Authorities have now learned that a deposit of $28,500 was made to the bank account of Syed Farook (the San Bernardino terrorist) two weeks before the tragic shootings. The deposit came from WebBank.com – an internet lending operation. It has been suggested that this deposit was a loan arranged by Prosper Marketplace Inc and then issued by WebBank – a Utah based lender. This assumption has not been confirmed – and other explanations could be possible – such as the deposit being a transfer directed by someone else.
Believing that this $28,500 deposit was the result of a loan obtained online has caused the fear mongers to already be decrying the internet lenders and the scary outcomes that could be possible. Those that seek internet lenders do so because they are typically faster to process and also open up possibilities to younger people with shorter credit histories who would have a more difficult time with traditional bank loans.

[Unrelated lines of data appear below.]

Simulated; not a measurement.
{"formula": "BiMg2VO6", "space_group": "Cmcm", "property": "surface energy and band edges", "of": {"face": "(0 1 0)", "termination": "half a plane of O, with BiMg2 at 1.11 Å beneath it as cut"}, "method": {"name": "r²SCAN on a slab, with HSE06 for the band edges that are marked so", "program": "dft", "known_error": "In our tests on ten faces, ionisation energies were on average 0.4 eV off in HSE06 and 0.8 in r²SCAN, and up to 1.1 and 1.7 too low (MgO), and seven faces' affinities 0.3 and 0.4 eV off on average, and up to 0.9 and 1.2; the surface energy is untested."}, "notes": ["The band edges are the crystal's own, and leave out the face's states in the gap.", "The cut leaves half of one plane on each side, and a face that ends in a whole plane can have very different values.", "The cut breaks 9.3 Bi–O (2.22 Å) and 9.3 Mg–O (2.06 Å) bonds per nm², for the two new faces together.", "The slab is bare and stoichiometric. A learned potential (PET-OMat) chose its cut and starting positions, from which r²SCAN relaxed it, with its middle held. A reconstruction may have been missed.", "The remaining notes are on the crystal's structure and ground state.", "With spin–orbit coupling a gap in r²SCAN is usually too narrow, so it needn't be nearer the real one than the gap without."], "caution": "Some of these results are doubtful; see the notes after them.", "values": {"surface_energy_J_per_m2": 1.22, "ionisation_energy_eV": 5.22, "electron_affinity_eV": 1.49, "ionisation_energy_hse06_eV": 5.81, "electron_affinity_hse06_eV": 1.12, "gap_at_face_eV": 1.98, "empty_surface_states_below_conduction_bottom_eV": 1.75, "tensile_surface_stress_averaged_over_directions_N_per_m": -0.7, "outer_atoms_move_out_from_slab_middle_A": {"O": 0.36}}, "structure": {"cell": {"a": 7.909, "b": 12.312, "c": 5.448}, "sites": [["Bi", "4c", 0, 0.0921, 0.25], ["Mg", "8g", 0.1918, 0.4114, 0.25], ["V", "4c", 0, 0.6981, 0.25], ["O", "8e", 0.1693, 0, 0], ["O", "8f", 0, 0.3838, 0.0084], ["O", "8g", 0.1744, 0.7761, 0.25]], "relaxed_in": "r²SCAN", "starting_structure": "a calculated one from the Materials Project", "slab": {"atoms": 60, "thickness_A": 18.5, "surface_cell": {"a": 5.45, "b": 7.91, "gamma": 90.0}}}, "ground_state": {"method": "r²SCAN", "program": "dft", "energy_above_hull_meV_per_atom": 6, "magnetic_order": "none"}, "notes_on_the_results": {"notes": ["Relaxing moves Bi atoms by up to 2.5 Å, so the values are of a face that has rearranged, and may no longer end as it was cut.", "The values leave out spin–orbit coupling, which takes the crystal's gap from 3.73 to 3.42 eV, and can move both band edges.", "Another cut of this face gives 1.17 J/m².", "The remaining notes are on the crystal's structure and ground state.", "Without spin–orbit coupling, a wide gap in r²SCAN of an oxide of Bi is typically within about 10% of the measured edge of absorption."]}, "run_times": {"this_property": ["The learned potential PET-OMat, first guess at the structure, which DFT may not use (20 atoms): 7 s on 4 vCPUs (Intel Xeon).", "The learned potential PET-OMat, screening and relaxations of candidate slabs, 4 runs (at most 128 atoms): from 2.1 min (1 face) to 11 min (13 faces) on 16 vCPUs, summing to 23 min.", "r²SCAN relaxation in a fixed cell, 8 runs (cell with vacuum): from 18 s (40 atoms, 9 k-points, 6 steps) to 2.4 min (120 atoms, 6 k-points, 8 steps) on 16 vCPUs (AMD EPYC), summing to 5.9 min.", "r²SCAN single point, 7 runs (cell with vacuum): from 16 s (80 atoms, 2 k-points) to 68 s (120 atoms, 6 k-points) on 16 vCPUs (AMD EPYC), summing to 3.7 min.", "r²SCAN single point, 8 runs: from 16 s (20 atoms, 48 k-points) to 57 s (40 atoms, 12 k-points, cell with vacuum) on 4 vCPUs (AMD EPYC), summing to 4.5 min.", "r²SCAN single point with band energies, 4 runs (cell with vacuum): from 40 s (60 atoms, 12 k-points, bands at 22 k-points) to 1.9 min (120 atoms, 6 k-points, bands at 17 k-points) on 16 vCPUs (AMD EPYC), summing to 4.7 min.", "r²SCAN single point with band energies (20 atoms, 36 k-points, bands at 1 k-point): 12 s on 4 vCPUs (AMD EPYC).", "HSE06 single point with band energies (20 atoms, 36 k-points, bands at 3 k-points): 32 s on 16 vCPUs (AMD EPYC).", "HSE06 single point, 4 runs (cell with vacuum): from 4.9 min (40 atoms, 6 k-points) to 29 min (80 atoms, 2 k-points) on 16 vCPUs (AMD EPYC), summing to 47 min.", "Together these used 23 vCPU-hours.", "These runs were for 4 cuts of its faces together."]}}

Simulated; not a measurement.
{"formula": "CrRuSb6", "space_group": "C2/m", "property": "orbital make-up of the electronic states", "method": {"name": "r²SCAN+rVV10, with Löwdin's projections of the states", "program": "our DFT code", "known_error": "In our tests on 61 crystals, our DFT code and VASP agreed within 0.05 eV on a centre and 1 point on a share nine times in ten, but another choice of orbitals often changes a share by 10 to 60% of itself, and typically moves a centre by 0.1 eV, or by 0.3 for an early metal's d and 0.7 for a metal's p."}, "notes": ["Our DFT code projects the states on free atoms' orbitals, made orthogonal by Löwdin's method, and our own script averages over energy, so counts and shares are approximate.", "A shell's centre is the mean energy of the middle 80% of its filled states, over all its element's atoms, and its marks are the means around their 10% and 90% points. Its count includes its share of the bonds, so a formally empty shell has one too.", "Energies are from the Fermi level, and states are counted down to −12 eV, or −17 for Cr 3d, Sb 5s and Sb 5p. A shell may have gaps between its marks, so its centre is a mean and needn't be a level. Weight in a distant band can pull a mark far out, and the centre too.", "Densities of states are of both spins, and are converged to about 5%, except beside narrow peaks and in dips. Those at the Fermi level are averaged over about 0.1 eV, so beside a steep edge they take in its tail.", "The rest of the states lies in shells that aren't named, such as most elements' outer s, or in no orbital, as between the atoms. Most metals' empty p shells aren't projected on, so their neighbours' counts and shares take in part of that weight.", "These states are calculated without spin–orbit coupling, which would split Sb 5p.", "The remaining notes are on the crystal's structure and ground state.", "r²SCAN puts the magnetic metals Cr, Fe and Co too low in energy beside many of their compounds, so one that has been made can seem unstable, most of all where that element is among its competing phases.", "r²SCAN+rVV10 can give a metal moments that are too large, or that the real one lacks, and can choose the wrong order."], "values": {"filled_shells": {"Cr 3d": {"electrons_per_atom": 5.0, "centre_eV": -1.62, "lower_mark_eV": -3.6, "upper_mark_eV": -0.6}, "Ru 4d": {"electrons_per_atom": 7.6, "centre_eV": -1.79, "lower_mark_eV": -4.3, "upper_mark_eV": -0.4}, "Sb 5s": {"electrons_per_atom": 1.7, "centre_eV": -8.93, "lower_mark_eV": -11.1, "upper_mark_eV": -4.9}, "Sb 5p": {"electrons_per_atom": 3.3, "centre_eV": -2.55, "lower_mark_eV": -6.4, "upper_mark_eV": -0.5}}, "states_at_the_fermi_level_per_eV_per_atom": 0.53, "mean_states_per_eV_per_atom_in_ranges_from_the_fermi_level": {"−1.5 to 0 eV": 1.09, "−0.3 to 0 eV": 0.75, "0 to 0.3 eV": 0.35, "0 to 1.5 eV": 0.2}, "shares_at_the_fermi_level_percent": {"Sb 5p": 62, "Ru 4d": 21, "Cr 3d": 11, "Sb 5s": 2, "the rest": 4}, "states_at_the_fermi_level_per_eV_per_atom_of_its_element": {"Cr 3d": 0.48, "Ru 4d": 0.9, "Sb 5s": 0.012, "Sb 5p": 0.43}}, "structure": {"cell": {"a": 13.214, "b": 9.335, "c": 9.416, "beta": 134.37}, "sites": [["Cr", "4e", 0.25, 0.25, 0], ["Ru", "4f", 0.25, 0.25, 0.5], ["Sb", "4i", 0.1525, 0, 0.4868], ["Sb", "4i", 0.1519, 0, 0.7978], ["Sb", "8j", 0.0084, 0.3435, 0.1619], ["Sb", "8j", 0.1548, 0.3453, 0.6489]], "relaxed_in": "r²SCAN+rVV10", "starting_structure": "a calculated one from the Alexandria database"}, "ground_state": {"method": "r²SCAN+rVV10", "program": "our DFT code", "energy_above_hull_meV_per_atom": 55, "magnetic_order": "ferromagnetic"}, "notes_on_the_results": {"notes": ["Within 1.5 eV of the Fermi level the density of states, per eV and atom and averaged over about 0.1 eV, is highest (1.47) at −1.40 eV. It stays above half of that from −2.78 to −0.12 eV, which reaches beyond those 1.5 eV. Within 1.5 eV of the Fermi level it is lowest (0.023) at +0.65 eV."]}, "run_times": {"this_property": ["Our DFT code, r²SCAN+rVV10 single point with density of states (16 atoms, 6×6×6 k-mesh, 10×10×10 k-mesh for the density of states, spin-polarised): 7.3 min on 16 vCPUs (Intel Xeon)."]}}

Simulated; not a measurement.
{"formula": "Sc2GeTe4", "space_group": "C2/m", "property": "infrared spectrum", "method": {"name": "r²SCAN+rVV10, from the harmonic vibrations at Γ and the Born charges, with the response to a field in r²SCAN", "program": "dft", "known_error": "In our tests of r²SCAN on 200 measured infrared and Raman lines of 41 crystals, half of the frequencies were within 1.6% and nine in ten within 7%, soft ones worst, but no intensity was compared with a measurement."}, "notes": ["By symmetry, the optical modes are 6Ag + 3Bg, seen in Raman spectra alone; and 3Au + 6Bu, seen in infrared spectra alone.", "Only a few kinds of bond are examined in naming a mode's motion, so it may also stretch others.", "The lines are at their harmonic, transverse frequencies. Stability away from Γ wasn't calculated. Intensities are areas, averaged over directions and for a mole of the formula as it's written. A relative one has the largest as 100, and is null where symmetry forbids the line. Brackets give the direction of the field that is absorbed. Only the main shares of the kinetic energy are given.", "The values leave out spin–orbit coupling.", "The remaining notes are on the crystal's structure and ground state.", "With spin–orbit coupling a gap in r²SCAN+rVV10 is usually too narrow, so it needn't be nearer the real one than the gap without."], "caution": "Some of these results are doubtful; see the notes after them.", "structure": {"cell": {"a": 15.418, "b": 4.139, "c": 7.21, "beta": 116.27}, "sites": [["Sc", "4i", 0.2596, 0, 0.2782], ["Ge", "2a", 0, 0, 0], ["Te", "4i", 0.1211, 0, 0.4554], ["Te", "4i", 0.3653, 0, 0.0242]], "relaxed_in": "r²SCAN+rVV10", "starting_structure": "a calculated one from the Alexandria database"}, "values": {"infrared_active_lines": 9, "strongest_line_cm-1": 176, "its_intensity_km_per_mol": 1163, "total_intensity_km_per_mol": 4359, "highest_polar_longitudinal_frequency_cm-1": 259, "lines": [{"frequency_cm-1": 59, "symmetry": "Au (∥ b)", "relative_intensity": 20, "raman_active": false, "kinetic_energy": "Ge 85%"}, {"frequency_cm-1": 70, "symmetry": "Bu (⊥ b)", "relative_intensity": 78, "raman_active": false, "kinetic_energy": "Ge 55%, Te 41%"}, {"frequency_cm-1": 71, "symmetry": "Bg", "relative_intensity": null, "raman_active": true, "kinetic_energy": "Te 83%, Sc 17%"}, {"frequency_cm-1": 72, "symmetry": "Ag", "relative_intensity": null, "raman_active": true, "kinetic_energy": "Te 87%"}, {"frequency_cm-1": 85, "symmetry": "Bu (⊥ b)", "relative_intensity": 4, "raman_active": false, "kinetic_energy": "Te 77%, Ge 20%"}, {"frequency_cm-1": 88, "symmetry": "Ag", "relative_intensity": null, "raman_active": true, "kinetic_energy": "Te 90%"}, {"frequency_cm-1": 88, "symmetry": "Au (∥ b)", "relative_intensity": 23, "raman_active": false, "kinetic_energy": "Te 93%"}, {"frequency_cm-1": 104, "symmetry": "Bg", "relative_intensity": null, "raman_active": true, "kinetic_energy": "Te 100%"}, {"frequency_cm-1": 108, "symmetry": "Bu (⊥ b)", "relative_intensity": 18, "raman_active": false, "kinetic_energy": "Ge 81%"}, {"frequency_cm-1": 111, "symmetry": "Ag", "relative_intensity": null, "raman_active": true, "kinetic_energy": "Te 96%"}, {"frequency_cm-1": 126, "symmetry": "Ag", "relative_intensity": null, "raman_active": true, "kinetic_energy": "Te 94%"}, {"frequency_cm-1": 127, "symmetry": "Bu (⊥ b)", "relative_intensity": 10, "raman_active": false, "kinetic_energy": "Te 90%"}, {"frequency_cm-1": 172, "symmetry": "Au (∥ b)", "relative_intensity": 97, "raman_active": false, "kinetic_energy": "Sc 80%, Te 20%", "motion": "stretches Sc–Te"}, {"frequency_cm-1": 172, "symmetry": "Bg", "relative_intensity": null, "raman_active": true, "kinetic_energy": "Sc 83%, Te 17%", "motion": "stretches Sc–Te"}, {"frequency_cm-1": 176, "symmetry": "Bu (⊥ b)", "relative_intensity": 100, "raman_active": false, "kinetic_energy": "Sc 77%, Te 20%", "motion": "stretches Sc–Te"}, {"frequency_cm-1": 188, "symmetry": "Ag", "relative_intensity": null, "raman_active": true, "kinetic_energy": "Sc 75%, Te 25%", "motion": "stretches Sc–Te"}, {"frequency_cm-1": 242, "symmetry": "Ag", "relative_intensity": null, "raman_active": true, "kinetic_energy": "Sc 91%", "motion": "stretches Sc–Te"}, {"frequency_cm-1": 246, "symmetry": "Bu (⊥ b)", "relative_intensity": 25, "raman_active": false, "kinetic_energy": "Sc 82%", "motion": "stretches Sc–Te"}]}, "ground_state": {"method": "r²SCAN+rVV10", "program": "dft", "energy_above_hull_meV_per_atom": 52, "magnetic_order": "none"}, "notes_on_the_results": {"notes": ["The second strongest line, at 172 cm⁻¹, is 97% as strong as the strongest, so a small error could make them change places.", "The Born charges, as means over directions and each element's atoms, are 4.04 for Sc, 5.00 for Ge and −3.27 for Te. A line's dipole needn't follow from the mean Born charges, since their principal values run from 3.08 to 6.78 for Ge and from −4.54 to −1.50 for Te.", "The remaining notes are on the crystal's structure and ground state.", "In r²SCAN+rVV10, a gap as narrow as this crystal's is often half the real one, or less."]}, "run_times": {"this_property": ["r²SCAN+rVV10 finite-difference Γ-point phonons with their ground state (7 atoms, 135 k-points): 61 s on 16 vCPUs (AMD EPYC).", "r²SCAN DFPT permittivity and Born charges with their ground state (7 atoms, 135 k-points, 525-point k-mesh for the density and further k-points of its own for the field's response): 71 s on 16 vCPUs (AMD EPYC).", "Together these used 35 vCPU-minutes."]}}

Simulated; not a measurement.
{"formula": "Sc6RhO12", "space_group": "R-3", "property": "relaxed structure and formation energy", "method": {"name": "r²SCAN", "program": "dft", "known_error": "On oxides and halides in our tests, it missed measured formation enthalpies by 0.07 eV per atom and volumes by 1% on average. Its competing phases and elements may have used any of our builds. Put on one zero, their energies agreed within 0.13 meV per atom in nine of ten, but about one magnetic run in fifty ended in another state."}, "notes": ["A learned potential took the relaxation's first steps, and DFT finished it. No distortion of lower symmetry was looked for, except any that an order of spins or orbitals brings, so the crystal may be unstable against one.", "The hull is built from a list of measured and predicted phases of these elements, in the same method. Most of those were relaxed by a learned potential and then loosely by DFT, which in a few left the potential's cell as it was.", "In our tests the cohesive energies of 22 transition metals missed by 0.4 eV per atom on average, and a compound carries its elements' errors in proportion.", "A label such as O1 counts that element's sites, in the structure's order.", "The formation energy is relative to hcp Sc (ferromagnetic in r²SCAN, unlike the real metal; the moments lower that metal by about 40 meV per Sc atom), fcc Rh and O₂ molecules.", "Our list of phases has no other structure of this formula, so none was compared.", "Its gap is called direct or indirect in the zone of the magnetic cell, which is twice as large as the crystal's primitive cell and folds its bands.", "The calculation leaves out spin–orbit coupling, which is strong on Rh, and can change or remove the moments, and with them the order and any gap.", "r²SCAN can choose the wrong magnetic order, or give one to a crystal that really has none."], "caution": "Some of these results are doubtful; see the notes after them.", "values": {"formation_energy_eV_per_atom": -3.13, "energy_above_hull_meV_per_atom": 68, "cohesive_energy_eV_per_atom": 6.48, "band_gap_eV": 0.68, "gap_is_direct": false, "least_direct_gap_eV": 0.72, "density_g_per_cm3": 4.39, "volume_Å3_per_atom": 11.25, "magnetic_order": "antiferromagnetic", "kind_of_order_is_decided_in_this_method": true, "net_moment_μB_per_formula_unit": 0.0, "dimensions_of_bonding": 3, "is_polar": false, "nearest_neighbours_Å": {"Rh–O": 1.93, "Sc–O": 2.03}, "neighbours": {"Sc": "7 O (6 at 2.03 to 2.20 and 1 at 2.63 Å)", "Rh": "6 O at 1.93 Å [RhO₆ octahedron, angles 86 to 94°]", "O1": "4 Sc at 2.03 to 2.15 Å", "O2": "1 Rh at 1.93 Å and 3 Sc (1 at 2.18, 1 at 2.20 and 1 at 2.63 Å)"}, "shortest_distances_of_other_pairs_Å": {"Sc–Sc": 3.27, "Sc–Rh": 3.42}, "lowest_mixture_of_other_formulas": [{"formula": "Sc2O3", "space_group": "Ia-3", "share_of_atoms": 0.789, "formation_energy_eV_per_atom": -3.857, "structure_is_from": "the Materials Project"}, {"formula": "RhO2", "space_group": "P4_2/mnm", "share_of_atoms": 0.158, "formation_energy_eV_per_atom": -0.956, "structure_is_from": "the Materials Project"}, {"formula": "O2", "space_group": "C2/m", "share_of_atoms": 0.053, "formation_energy_eV_per_atom": -0.028, "structure_is_from": "the Materials Project"}], "energy_above_that_mixture_meV_per_atom": 68}, "structure": {"cell": {"a": 9.207, "c": 8.731}, "sites": [["Sc", "18f", 0.0357, 0.2512, 0.6404], ["Rh", "3a", 0, 0, 0], ["O", "18f", 0.026, 0.218, 0.3956], ["O", "18f", 0.029, 0.1891, 0.8816]], "relaxed_in": "r²SCAN", "before_relaxation": {"source": "a calculated one from the Alexandria database", "space_group": "R-3", "cell": {"a": 9.307, "c": 8.812}, "sites": [["Sc", "18f", 0.0344, 0.2501, 0.64], ["Rh", "3a", 0, 0, 0], ["O", "18f", 0.0255, 0.2172, 0.3952], ["O", "18f", 0.0259, 0.1896, 0.8806]]}}, "notes_on_the_results": {"notes": ["Through its 7 O, Sc shares edges with 8 Sc and 1 Rh, and corners with 2 Sc and 1 Rh. Through its 6 O, Rh shares edges with 6 Sc, and corners with 6 Sc.", "Without a U, the gap in r²SCAN of a compound with moments on an open d shell can be several times too narrow."]}, "run_times": {"relaxation_and_ground_state": ["The learned potential PET-MAD, first guess at the structure, which DFT may not use (19 atoms): 19 s on 4 vCPUs (AMD EPYC).", "r²SCAN single point, 2 runs (19 atoms): 9 s (100 k-points, light settings) and 14 s (54 k-points, spin-polarised) on 4 vCPUs (AMD EPYC).", "r²SCAN single point, 9 runs (spin-polarised): from 5 s (19 atoms, 128 k-points, light settings) to 58 s (76 atoms, 32 k-points, light settings) on 16 vCPUs (AMD EPYC), summing to 3.2 min.", "r²SCAN relaxation (19 atoms, 100 k-points, spin-polarised, 5 steps): 11 s on 16 vCPUs (AMD EPYC).", "r²SCAN single point with band energies, 2 runs (38 atoms, 80 k-points, spin-polarised): 55 s (bands at 39 k-points) and 2.1 min (bands at 174 k-points) on 16 vCPUs (AMD EPYC).", "Together these used 1.8 vCPU-hours."]}}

Some offer different interest rates based on the amount of information that is provided – and whether parents or others could participate as a backer of the loan. This opens up a new world to milllenials who might otherwise be frozen out of the market.
These loans are not faster because of less due diligence or vetting performed, but because of a more efficient vetting process and 21st century technology. Internet lenders (such as Prosper – and their collaboration with WebBank) have very strong ordinances for KYC (Know Your Customer) and Anti MoneyLaundering. They use their own research tools, have sophisticated fact-finding procedures and follow all regulations and guidelines. These lenders are certainly astute enough to carefully scrutinize all clients as they try to grow their operations and become respected entities with sterling reputations.
If it is confirmed that Syed Farook was actually granted a loan from WebBank, we must assume that he raised no red flags and passed all careful scrutiny – just as he raised no red flags with the FBI, Homeland Security, US Customs, US Immigration or any other national or international agency. Sometimes people are able to operate under the radar and do slip through the cracks as Farook and his wife apparently did. Our most elite agencies had no idea of their intentions, so Prosper or WebBank could never have been expected to predict their awful intentions.
Even if WebBank issued this loan to Farook as alleged, we can never really know what the money was to be used for. It has been suggested that the money was to be used for the benefit of Farook’s child. But, in another vein, what could we learn from this apparent use of internet lenders to finance terrorism – if this is truly what it was? Moving forward, any agency that has any information about possible terrorists – should share this information with lending institutions (internet based or otherwise) just as they share it with airlines to create “no-fly” lists. If internet lenders had access to a “no-lend” list, we could prevent any use of internet lending to potentially finance any act of terrorism.
All of our caution notwithstanding, America can never be a country that denies a loan to anyone based on their religion, the color of their skin or how you pronounce their last name.